Waite was the special envoy to the Archbishop of Canterbury when he headed to Lebanon in 1987 to win freedom for several hostages. But he was kidnapped by terrorists and spent four years in solitary confinement until his release in 1991.

He told CNN anchor Anderson Cooper that the United States cannot defeat terrorism by adopting the methods of terrorists.

WAITE: Well, what I mean by that is this -- that in the days when I was captured, I was suspected by my captors of being an agent of government. I wasn't. I was a humanitarian negotiator.

They took me, they blindfolded me, and shackled me, and kept me in detention. Whilst in detention, I was, of course, denied all human rights. I had no access to the outside world, no access to any legal representation whatsoever. I was merely held on suspicion.

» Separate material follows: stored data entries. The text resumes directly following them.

Computed values

At the r²SCAN shifted to the HSE06 gap level, LaP₆N₁₂H₄ in Aem2 shows a long-wavelength refractive index of 2.19, an electronic dielectric constant of 4.81, a n(589 nm) of 2.07, a double refraction at long wavelengths of 0.134, a birefringence at 589 nm of 0.254 and an E_onset (direct absorption, α = 1/μm) of 1.39 eV.
At the r²SCAN level, Y₃Pt₂ in P3̄m1 shows a Re εr at 633 nm wavelength of -3.7 and an imaginary part of the relative permittivity at 633 nm of 13.
At the r²SCAN+rVV10 level, KHg2AuCl8 in P-1 shows an average QTAIM atomic volume of K of 22.2 Å^3, an average QTAIM atomic volume of Hg of 24.5 Å^3, an average QTAIM atomic volume of Au of 19.6 Å^3 and an average QTAIM atomic volume of Cl of 30.1 Å^3.
According to r²SCAN+U, Sr4Mn2O7 in P21/c has an energy above hull (E_hull) of 0.0 meV atom⁻¹ and a ρ of 5.16 g/cc.
According to r²SCAN, Y5Sn4 in P63/mcm has a reflectivity (450 nm) of 45 %, a reflectivity (550 nm) of 48 %, a reflectivity (633 nm) of 52 % and a reflectivity (650 nm) of 53 %.
According to r²SCAN+rVV10, Tl2TiI4Cl2 in C2/m has a heat of formation of -1.08 eV atom⁻¹.
According to r²SCAN, Sr₃Co₄Ge₄ in I4̄3m has an average QTAIM atomic volume of Sr of 18.3 Å^3, an average QTAIM atomic volume of Co of 15.0 Å^3 and an average QTAIM atomic volume of Ge of 23.9 Å^3.
At the r²SCAN shifted to the HSE06 gap level, Cd2InPaO6 in R3 shows a real part of the refractive index at 589 nm with the electric field perpendicular to c of 2.11 and a refractive index along the c axis at 589 nm of 2.07.
At the HSE level, K2Li2TiSe4 in I-42m shows a calculated bandgap energy of 3.23 eV.
At the r²SCAN level, LaTa₂Ir₂ in I4/mmm shows an incompressibility of 160 GPa.
At the r²SCAN level, Ta₃Ru₄Zn in Pmmm shows a Fermi-level density of states g(EF) in the presence of SOC of 0.38 per eV per atom and a cohesive energy including spin-orbit coupling of 6.49 eV atom⁻¹.
According to r²SCAN, Cs2BaTa2O7 in I4/mmm has a calculated smallest direct band-gap energy Eg,dir of 2.99 eV and a calculated band gap with SOC of 2.57 eV.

In the case of those who have been detained in Guantanamo Bay, they have been detained on suspicion. They have been put into the camps, they have been denied legal representation, they have been deliberately put outside the jurisdiction of the American courts.

They have not been allowed any contact with their families, apart from minimal contact, and it's only the Red Cross. So they've been given limited access to them.

COOPER: But I should point out, sir, that they do have three meals a day. The U.S. government also says they have adequate clothing, shelter. They have reading materials, and they have the means to send and receive mail, albeit perhaps not as frequent as they would like. The conditions they are being kept in are far different from the conditions you were being kept in.

WAITE: I'm not speaking about conditions. My conditions were harsh, and I've not made a comparison between conditions. I'm talking about due process of law.

Now, I can well understand, and I have great sympathy with the fact that people are afraid of terrorism. However, you don't defeat terrorism by this particular means. You don't make a unilateral decision to make what is nothing more than a large interrogation camp outside the jurisdiction of the courts.

COOPER: But these people were combatants in a war. I mean, they were picked up for the most part on the battlefields of Afghanistan, a few places elsewhere.

I'm not quite sure -- I mean, some 10,000 people were rounded up. Ultimately, only some 650, I think, are still being kept at Guantanamo Bay. I'm not sure what status you think they should be held under.

WAITE: I mean, you raise a very interesting question of, on the so-called war on terrorism, where is the battlefield? Now, I agree, you see, it does present us with new challenges.

But if we find that the existing laws are inadequate for this new situation, then there are means whereby we can get together collectively as a group of nations and draft appropriate legislation to deal with this type problem. Not by taking this unilateral action.

Unfortunately, the rule of law and international human rights conventions have been broken. And they're there for the protection of us all, and for all our freedoms. And you undermine them, you undermine all our freedoms.